Government’s move resulted in Telkom’s share price shedding more than 6% last year after rumours circulated that government wanted to sell its stake in the company. 

The share price took a drubbing of 6.39% on the JSE in November last year. 

Telkom chief executive, Sipho Maseko, said that Telkom’s management was not in control and could not dictate to shareholders, including the government, what to do with their shares, but that the government had promised to be disciplined in their approach.

“Whether the government decides to dispose of its stake partially or fully, we ask that they are thoughtful about how they do it in a way that is disciplined and organised whatever is done must be able to advance the strategic agenda of the company,” Maseko said.

Government’s disinvestment in the telecoms group was announced in October last year when Finance Minister Malusi Gigaba said that the government would sell its stake in the company to meet budget requirements, as expenditure was estimated to overshoot its targets by R3.9 billion.

The minister, however, did not disclose how much of the government’s stake in Telkom would be sold, stating only that a “portion” would be sold.
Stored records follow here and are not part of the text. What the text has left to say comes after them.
Be<sub>4</sub>CdS<sub>5</sub> (space group P3m1) / DD-PBE0 / calculated electronic band gap: 2.35 eV
Y<sub>3</sub>CuSe<sub>6</sub> (space group P-1) / r²SCAN+SOC / electronic DOS in a window of about ±0.2 eV centered on the Fermi energy: 0.183 states/eV per atom
C4Cl4S3 (space group P-1) / PBEsol+D3(BJ) / ΔH<sub>f</sub>: -0.04 eV/atom
C<sub>10</sub>H<sub>8</sub>I<sub>2</sub>N<sub>2</sub>Pt (space group C2/c), external pressure of 1 GPa / r²SCAN+D3(BJ) (remark: doubtful) / direction-averaged hole mass m<sub>h</sub> (harmonic mean): 2.473 m0
TaCoSi (space group F-43m) / PBEsol / median optical transition energy E<sub>med</sub>: 3.192 eV
V<sub>10</sub>CuAu (space group C2/m) / r²SCAN / average volume per atom: 13.4 Å3/atom
GeSn<sub>2</sub>Zn<sub>3</sub>O<sub>6</sub> (space group P4mm), external pressure of 1 GPa / HSE06 / calculated minimum direct band gap: 2.592 eV
NbV<sub>2</sub>Sn (space group Ama2) / PBEsol / average volume per atom: 16.0 Å3/atom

{"compound": "Mg2SrS3", "space_group": "P-3m1", "method": "MS0", "directional harmonic mean hole mass ⟨1/m_h*⟩⁻¹ [mₑ]": 0.545}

Last year, government had a 39.76% stake in Telkom, whose market capitalisation was just under R27bn.

However, Gigaba had in his Medium-Term Budget Policy Statement speech expressed qualms about being forced to sell a portion of its stake in the firm to assist the nation's fiscus.

“We do not take this decision lightly, but we have had to in order to maintain the credibility of the expenditure ceiling,” Gigaba had said.

Telkom’s total revenue for the six months under review declined by 0.6% to R20bn, while the company’s headline earnings per share decreased 7.4% to 303.9 cents in that period.